SOURCE EXTRACT:
__________________________________________________
South Africans should get ‘richer’ over the next five years

 ·1 Oct 2024

South Africa’s economy is set to exit a period of malaise and see meaningful growth over the next five years.

South Africa’s GDP grew by 0.7% in 2023. Although this seemed unlikely at the start of the year due to load shedding, it was still insufficient to keep up with population growth, which averages about 1.5% annually.

This means that South Africans actually got poorer in 2023, as even though the pie grew, there were more mouths to feed. Hence, GDP growth of 1.5% or higher should ensure that South Africans get richer.

Investec Chief Economist Annabel Bishop said that data releases through Q3 2024 and earlier this year support Investec’s forecast of an economic growth of 1.0% this year.

The Bloomberg consensus also shows growth of 1.0% for South Africa in 2024 amid weak global growth and domestic freight constraints.

The IMF said that the economy has shown resilience in the face of disruptions, but persistent structural challenges risk impeding growth and further dropping living standards. This issues include declining GDP per capita, rising debt, high unemployment, poverty and inequality.

Investec believes GDP should grow faster in 2025 and reach 1.7%.

However, the IMF believes South Africa’s growth rate will reach 1.3% in 2024.

The IMF’s figure for 2026 of 1.4% is also far below Investec’s 2.0%.

“At an average of 1.9% seen over the next two years, Investec envisages faster recovery for South Africa, as structural constraints are worked down more quickly, particularly with private sector participation accelerating in the port and rail sectors,” said Bishop.

“The latter years of the five-year forecast period are likely to come out at 2.5% (2027), 2.8% (2028) and 3.1% (2029), with economic growth able to lift further thereafter, leading to higher income per capita and living standard outcomes.”

Investec’s prediction for 2025 is also less optimistic than that of the Bureau for Economic Research (BER), which predicts growth of 2.2% in 2025 due to easing logistics challenges and implementing key economic reforms under the new Government of National Unity (GNU).

Bishop noted that the recent 25 basis point cut in the repo rate and a sharp drop in South Africa’s CPI inflation (4.4% in August) should boost household expenditure.

Further interest rate cuts in 2025 and 2026 are expected, totalling 125 basis points of cuts.

“In addition, rising real incomes as inflation falls further and then remains moderate, and withdrawals under the two-pot retirement system will boost spend,” said Bishop.

She added that Household Consumption Expenditures (HCE) are likely to grow by 1.5% this year, 2.2% next year, and 2.3% in 2026. These exceed the IMF estimates of 0.9%, 1.2%, and 1.3%, respectively.
__________________________________________________
WHAT IS NEEDED:
Using the article on South Africa's economic growth, answer these questions.
1. By how much did South Africa's GDP grow in 2023?
2. What growth rate does the Bureau for Economic Research predict for 2025?
3. What was South Africa's CPI inflation in August?
__________________________________________________
AlB₂N₂P in #44, neutral B monovacancy (VB) (next to 4 N), relative to the pure elements, supercell of 30 atoms | DFT-PBEsol | energy of formation -0.57 eV
rock-salt NaF, Ag incorporated on the Na sublattice (AgNa), substituted fraction x = 1/16 | DFT-PBEsol | substitutional energy 3.80 eV
IrRu in #166 | PW91 | calculated band gap 0.00 eV
ordered Ba₀.₂₅Ca₀.₇₅TiO₃ in #229 | rigid-ion Morse (force field) (remark: doubtful: the cell and its end members may not have kept one structure) | ΔH_mix relative to BaTiO₃ (Pm3̄m) and CaTiO₃ (Pm3̄m) 9.467 meV/atom
vacancy-ordered double perovskite Rb2HfCl6 in Fm-3m | DFT-PBEsol | volume 28.0 Å3/atom
ZrSiC₂ in #160 | HSE06@PBE | calculated band gap 1.81 eV
ordered HfS₀.₅SeTe₀.₅ in #156, with +1.2% equibiaxial strain parallel to (0001) in the ordered crystal's frame | rSCAN | N(E) within ~0.4 eV of EF 0.133 states/eV per atom
ordered In₀.₅Al₀.₅P₀.₅As₀.₅ in #160, neutral In-on-P antisite (InP), supercell size: 28 atoms | DFT-PBE (remark: doubtful) | net μ_spin per cell 0.460 μB | maximum site-projected spin moment 0.068 μB
ordered NbBr₃.₅Cl₀.₅ in #8 | PBE+D3(BJ) | electron band mass 1.73 m_0
NiPd, (100) thin film, ~13 Å slab cut parallel to {111} of the cubic parent structure, with Pt occupying the outermost Pd sites | DFT-PBEsol | work function Φ 5.51 eV
MoZrW₂Se₈, two-dimensional crystal | DFT-PBEsol | in-plane ⟨Y2D⟩ 86.18 N/m | mixing enthalpy ΔH_mix with respect to WMoSe₄ and WZrSe₄ in the same 2D structure 39.66 meV/atom
Ga₄PN₃ in #215 | DFT-PBEsol | unit-cell edge length a 4.742 angstrom
Mg₂Ba, (101̄0) thin film, approximately 11 Å thick, with In on the outermost Mg sites | vdW-DF-C09 | N(E) within ~0.2 eV of EF 0.845 states/eV per atom
AlB₃N₄ in #6, Ge incorporated on the Al sublattice (GeAl), substituted fraction x = 1/4 | DFT (LDA) | net μ_spin per cell 1 μB | maximum site-projected spin moment 0.402 μB
ZnCd₂S₂Se(100) surface in #44, 8.1 Å thick film | HSE06@PBE | calculated band gap 2.73 eV
hcp Os, neutral C interstitial (Cᵢ), relative to the pure elements, supercell of 36 atoms | LAK (remark: doubtful: it includes the strain energy of another functional's geometry) | energy of formation 3.72 eV
Zn2TeSe in Cm | DFT-PBEsol | volume 25.0 Å3/atom
rock-salt LaSe in Fm-3m, (001) surface, 18.3 Å film | DFT-PBE | N(E) within ~0.2 eV of EF 0.590 states/eV per atom
ordered NiSn₀.₁₂₅Ge₀.₁₂₅Si₀.₇₅ in #38 | DFT (LDA) | N(E) within ~0.4 eV of EF 0.321 states/eV per atom
Ga₂InP₃ in #44, with -1% equibiaxial strain parallel to (001) in the ordered crystal's frame | DFT-r2SCAN | calculated maximum gap around the Fermi energy 1.753 eV | calculated electronic gap between occupied and empty levels 1.753 eV
15R-SiC | SCAN | calculated maximum gap around the Fermi energy 2.323 eV | calculated electronic gap between occupied and empty levels 2.323 eV; vs experiment: band gap = 3.0 eV (15R, indirect)
wurtzite AlAs(112̄0) surface, 4.0 Å thick film | PBE0@PBE | electron affinity 3.10 eV; vs experiment: AlAs (zincblende, F-43m): electron affinity = 3.5 eV (298 K)
NiTc in #123 | AM05 (remark: doubtful: the cell and its end members may not have kept one structure) | mixing enthalpy (reference states: Tc and Ni, both in space group Fm3̄m) -2.529 meV/atom
MgGeN₂ in #156 | PET-OMat-S (machine-learned potential) | G_VRH 70.91 GPa | modulus of elasticity (Hill average) 179.0 GPa | elastic stiffness coefficient c11 227.9 GPa | elastic stiffness coefficient c12 89.87 GPa | elastic stiffness coefficient c13 52.28 GPa | elastic stiffness coefficient c33 284.0 GPa
Bi₂O₂Se(101) surface in #139, 7.4 Å thick film | DFT-PBEsol | electron affinity 3.06 eV
Li8SrCaB4O12 in P2/m | MACE-MPA-0+D3(BJ) (machine-learned potential) | B0 81 GPa
PdSbSe in P213, neutral N interstitial, 24-atom cell, from the pure elements | PET-OMat-S (machine-learned potential) | energy of formation 2.55 eV
Sn2SiGe3 in P3m1, Al substituting for Sn (site 2 of 2), 1 in 8 | DFT-PBE | substitutional energy -0.01 eV
GaCuSSe in #156 | PW91 | N(E) within ~0.4 eV of EF 0.250 states/eV per atom
HfTaSe4, Cl substituting for Se (next to 1 Hf and 2 Ta) in a sheet, under -3% of biaxial strain in its plane, 12.5% Cl | LDA (VWN) | N(E) within ~0.4 eV of EF 0.403 states/eV per atom
NbZrTa₂HfC₅(010) surface in #44, 4.5 Å thick film | DFT-r2SCAN (remark: doubtful: it includes the strain energy of another functional's geometry) | surface energy σ 1.82 J/m²
ReMo₂TiS₈ in #25, N incorporated on the S sublattice (NS) (next to 2 Mo and 1 Ti), substituted fraction x = 1/16 | PBE+D3(BJ) | substitutional energy 1.81 eV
__________________________________________________
ANSWER TO THIS EXERCISE:
1. 0.7%
2. 2.2%
3. 4.4%